• [TEXT SECTION]
○ ○ ○ ○

Merge branch 'design' into main

author: Rasmus Dahlberg <rasmus.dahlberg@kau.se> 2021-06-07 00:19:40 +0200
committer: Rasmus Dahlberg <rasmus.dahlberg@kau.se> 2021-06-07 00:19:40 +0200
commit: 932d29fd08c8ff401e471b4f764537493ccbd483 (patch)
tree: e840a4c62db92e84201fe9ceaa0594d99176792c /doc/api.md
parent: bdf7a53d61cf044e526cc9123ca296615f838288 (diff)
parent: 345fe658fa8a4306caa74f72a618e499343675c2 (diff)
1 files changed, 398 insertions, 0 deletions
diff --git a/doc/api.md b/doc/api.md
new file mode 100644
index 0000000..57ad119
--- /dev/null
+++ b/doc/api.md
@@ -0,0 +1,398 @@
+# System Transparency Logging: API v0
+This document describes details of the System Transparency logging
+API, version 0.  The broader picture is not explained here.  We assume
+that you have read the System Transparency Logging design document.
+It can be found
+[here](https://github.com/system-transparency/stfe/blob/design/doc/design.md).
+
+**Warning.**
+This is a work-in-progress document that may be moved or modified.
+
+## Overview
+Logs implement an HTTP(S) API for accepting requests and sending
+responses.
+
+- Input data in requests and output data in responses are expressed as
+  ASCII-encoded key/value pairs.
+- Requests with input data use HTTP POST to send the data to a log.
+- Binary data is hex-encoded before being transmitted.
+
+The motivation for using a text based key/value format for request and
+response data is that it's simple to parse.  Note that this format is
+not being used for the serialization of signed or logged data, where a
+more well defined and storage efficient format is desirable.  A
+submitter may distribute log responses to their end-users in any
+format that suits them.  The (de)serialization required for
+_end-users_ is a small subset of Trunnel.  Trunnel is an "idiot-proof"
+wire-format in use by the Tor project.
+
+## Primitives
+### Cryptography
+Logs use the same Merkle tree hash strategy as
+[RFC 6962,§2](https://tools.ietf.org/html/rfc6962#section-2).
+The hash functions must be
+[SHA256](https://csrc.nist.gov/csrc/media/publications/fips/180/4/final/documents/fips180-4-draft-aug2014.pdf).
+Logs must sign tree heads using
+[Ed25519](https://tools.ietf.org/html/rfc8032).  Log witnesses
+must also sign tree heads using Ed25519.
+
+All other parts that are not Merkle tree related also use SHA256 as
+the hash function.  Using more than one hash function would increases
+the overall attack surface: two hash functions must be collision
+resistant instead of one.
+
+### Serialization
+Log requests and responses are transmitted as ASCII-encoded key/value
+pairs, for a smaller dependency than an alternative parser like JSON.
+Some input and output data is binary: cryptographic hashes and
+signatures.  Binary data must be Base16-encoded, also known as hex
+encoding.  Using hex as opposed to base64 is motivated by it being
+simpler, favoring ease of decoding and encoding over efficiency on the
+wire.

○ ○ ○ ○

• [YOUR TASK]
According to the page on the System Transparency logging API, which algorithm must logs use to sign tree heads?

• [DATA EXTRACT]
○ ○ ○ ○

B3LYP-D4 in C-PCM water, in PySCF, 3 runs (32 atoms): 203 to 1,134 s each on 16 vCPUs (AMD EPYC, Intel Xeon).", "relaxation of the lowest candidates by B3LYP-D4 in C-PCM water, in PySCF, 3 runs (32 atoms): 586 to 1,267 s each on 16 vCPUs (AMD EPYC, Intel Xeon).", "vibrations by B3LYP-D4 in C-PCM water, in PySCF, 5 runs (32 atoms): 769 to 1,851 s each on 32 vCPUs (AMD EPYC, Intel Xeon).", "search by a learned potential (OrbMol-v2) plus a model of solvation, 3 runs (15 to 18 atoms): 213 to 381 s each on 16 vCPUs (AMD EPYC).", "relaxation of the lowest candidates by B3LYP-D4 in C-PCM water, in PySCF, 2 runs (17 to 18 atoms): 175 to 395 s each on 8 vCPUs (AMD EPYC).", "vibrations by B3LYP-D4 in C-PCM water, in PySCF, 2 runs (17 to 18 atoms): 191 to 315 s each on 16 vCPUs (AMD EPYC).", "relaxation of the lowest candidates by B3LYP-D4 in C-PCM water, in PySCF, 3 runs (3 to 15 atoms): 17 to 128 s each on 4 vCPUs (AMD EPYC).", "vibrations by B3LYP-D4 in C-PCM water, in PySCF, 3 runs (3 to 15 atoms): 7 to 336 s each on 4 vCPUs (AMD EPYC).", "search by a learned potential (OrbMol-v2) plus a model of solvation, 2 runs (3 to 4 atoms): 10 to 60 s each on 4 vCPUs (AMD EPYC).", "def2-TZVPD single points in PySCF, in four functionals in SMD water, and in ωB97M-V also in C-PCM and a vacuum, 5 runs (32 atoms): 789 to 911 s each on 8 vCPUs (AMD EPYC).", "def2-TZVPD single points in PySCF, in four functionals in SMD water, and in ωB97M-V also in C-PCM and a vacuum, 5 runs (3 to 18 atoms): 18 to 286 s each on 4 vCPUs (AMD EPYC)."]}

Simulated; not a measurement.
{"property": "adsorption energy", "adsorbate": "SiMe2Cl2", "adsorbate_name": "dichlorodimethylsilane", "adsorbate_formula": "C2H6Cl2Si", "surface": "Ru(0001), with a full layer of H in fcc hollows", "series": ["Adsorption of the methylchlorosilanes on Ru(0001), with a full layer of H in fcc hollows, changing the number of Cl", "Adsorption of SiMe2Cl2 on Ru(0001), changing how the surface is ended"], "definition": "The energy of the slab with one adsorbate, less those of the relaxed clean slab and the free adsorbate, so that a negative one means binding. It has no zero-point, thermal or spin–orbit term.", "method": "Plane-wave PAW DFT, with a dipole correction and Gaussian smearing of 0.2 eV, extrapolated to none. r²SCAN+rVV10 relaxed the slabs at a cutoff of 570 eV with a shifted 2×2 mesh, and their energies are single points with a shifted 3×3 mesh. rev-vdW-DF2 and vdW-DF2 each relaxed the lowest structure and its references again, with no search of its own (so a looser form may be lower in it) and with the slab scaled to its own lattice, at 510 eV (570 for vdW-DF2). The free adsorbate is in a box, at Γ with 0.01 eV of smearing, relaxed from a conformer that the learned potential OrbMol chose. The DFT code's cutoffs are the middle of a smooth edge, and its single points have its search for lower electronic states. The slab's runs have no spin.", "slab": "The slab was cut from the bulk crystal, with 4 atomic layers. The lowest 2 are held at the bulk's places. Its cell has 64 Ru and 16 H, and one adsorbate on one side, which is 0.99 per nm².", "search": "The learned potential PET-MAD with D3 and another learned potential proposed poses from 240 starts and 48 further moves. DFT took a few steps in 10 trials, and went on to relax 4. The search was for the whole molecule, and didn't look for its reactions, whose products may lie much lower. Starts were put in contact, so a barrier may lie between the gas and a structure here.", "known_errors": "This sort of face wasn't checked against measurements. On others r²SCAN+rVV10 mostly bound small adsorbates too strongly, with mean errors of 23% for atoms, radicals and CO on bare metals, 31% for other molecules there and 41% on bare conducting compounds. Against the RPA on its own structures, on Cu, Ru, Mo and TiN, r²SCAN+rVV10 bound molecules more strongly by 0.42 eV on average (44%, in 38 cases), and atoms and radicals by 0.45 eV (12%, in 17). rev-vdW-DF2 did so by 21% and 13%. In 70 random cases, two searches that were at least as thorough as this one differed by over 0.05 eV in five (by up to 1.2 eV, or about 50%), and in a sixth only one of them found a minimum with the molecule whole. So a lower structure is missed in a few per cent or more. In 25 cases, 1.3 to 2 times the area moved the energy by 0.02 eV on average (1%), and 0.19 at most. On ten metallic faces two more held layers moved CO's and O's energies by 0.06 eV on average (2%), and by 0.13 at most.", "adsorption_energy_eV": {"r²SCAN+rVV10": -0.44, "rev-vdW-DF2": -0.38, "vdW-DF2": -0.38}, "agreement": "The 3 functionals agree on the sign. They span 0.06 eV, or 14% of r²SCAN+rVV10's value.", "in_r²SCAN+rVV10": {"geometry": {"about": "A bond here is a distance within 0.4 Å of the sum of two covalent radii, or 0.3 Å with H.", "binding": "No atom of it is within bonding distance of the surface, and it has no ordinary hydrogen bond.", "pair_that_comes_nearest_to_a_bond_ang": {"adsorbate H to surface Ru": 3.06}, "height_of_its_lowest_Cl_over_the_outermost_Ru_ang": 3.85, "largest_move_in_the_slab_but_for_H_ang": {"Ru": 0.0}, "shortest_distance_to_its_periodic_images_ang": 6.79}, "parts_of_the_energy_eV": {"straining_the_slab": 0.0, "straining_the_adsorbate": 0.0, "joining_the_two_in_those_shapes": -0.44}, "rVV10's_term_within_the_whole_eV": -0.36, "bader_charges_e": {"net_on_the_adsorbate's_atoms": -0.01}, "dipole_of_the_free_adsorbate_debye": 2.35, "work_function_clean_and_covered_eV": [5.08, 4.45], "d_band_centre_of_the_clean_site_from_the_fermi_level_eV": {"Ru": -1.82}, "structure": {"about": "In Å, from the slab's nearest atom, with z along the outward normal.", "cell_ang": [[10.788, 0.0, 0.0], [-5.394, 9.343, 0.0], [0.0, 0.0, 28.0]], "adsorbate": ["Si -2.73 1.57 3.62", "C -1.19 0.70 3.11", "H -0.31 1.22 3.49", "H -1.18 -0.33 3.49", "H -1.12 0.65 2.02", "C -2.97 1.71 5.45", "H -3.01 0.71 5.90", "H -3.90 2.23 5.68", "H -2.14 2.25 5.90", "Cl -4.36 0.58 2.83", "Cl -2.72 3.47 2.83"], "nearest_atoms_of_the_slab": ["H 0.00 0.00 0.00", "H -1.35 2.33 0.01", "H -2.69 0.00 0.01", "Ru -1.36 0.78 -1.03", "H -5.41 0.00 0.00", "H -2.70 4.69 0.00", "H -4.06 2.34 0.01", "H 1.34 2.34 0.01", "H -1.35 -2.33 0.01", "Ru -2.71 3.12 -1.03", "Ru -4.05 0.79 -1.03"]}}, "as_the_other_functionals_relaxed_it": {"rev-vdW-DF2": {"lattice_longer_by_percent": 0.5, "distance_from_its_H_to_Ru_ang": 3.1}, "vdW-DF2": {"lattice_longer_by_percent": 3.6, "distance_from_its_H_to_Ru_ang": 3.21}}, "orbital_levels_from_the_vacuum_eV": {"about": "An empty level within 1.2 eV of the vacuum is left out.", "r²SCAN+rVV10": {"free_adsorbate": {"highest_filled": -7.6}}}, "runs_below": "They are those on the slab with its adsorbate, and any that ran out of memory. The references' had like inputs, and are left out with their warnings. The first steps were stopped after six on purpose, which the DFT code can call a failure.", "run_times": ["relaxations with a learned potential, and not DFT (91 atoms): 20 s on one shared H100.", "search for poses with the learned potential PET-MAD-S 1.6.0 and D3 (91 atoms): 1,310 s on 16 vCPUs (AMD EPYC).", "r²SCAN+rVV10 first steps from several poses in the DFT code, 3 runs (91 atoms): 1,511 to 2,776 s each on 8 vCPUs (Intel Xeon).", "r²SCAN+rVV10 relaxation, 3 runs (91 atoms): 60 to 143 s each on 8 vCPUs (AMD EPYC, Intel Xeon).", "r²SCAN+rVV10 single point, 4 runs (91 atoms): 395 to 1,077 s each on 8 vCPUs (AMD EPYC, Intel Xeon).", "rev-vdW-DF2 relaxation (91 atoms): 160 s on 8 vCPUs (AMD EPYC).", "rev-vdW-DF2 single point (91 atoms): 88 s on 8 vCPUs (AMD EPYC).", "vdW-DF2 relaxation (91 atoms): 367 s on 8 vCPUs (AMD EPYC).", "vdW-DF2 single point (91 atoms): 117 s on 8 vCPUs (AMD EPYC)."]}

○ ○ ○ ○

• [WRITTEN REPLY]
Ed25519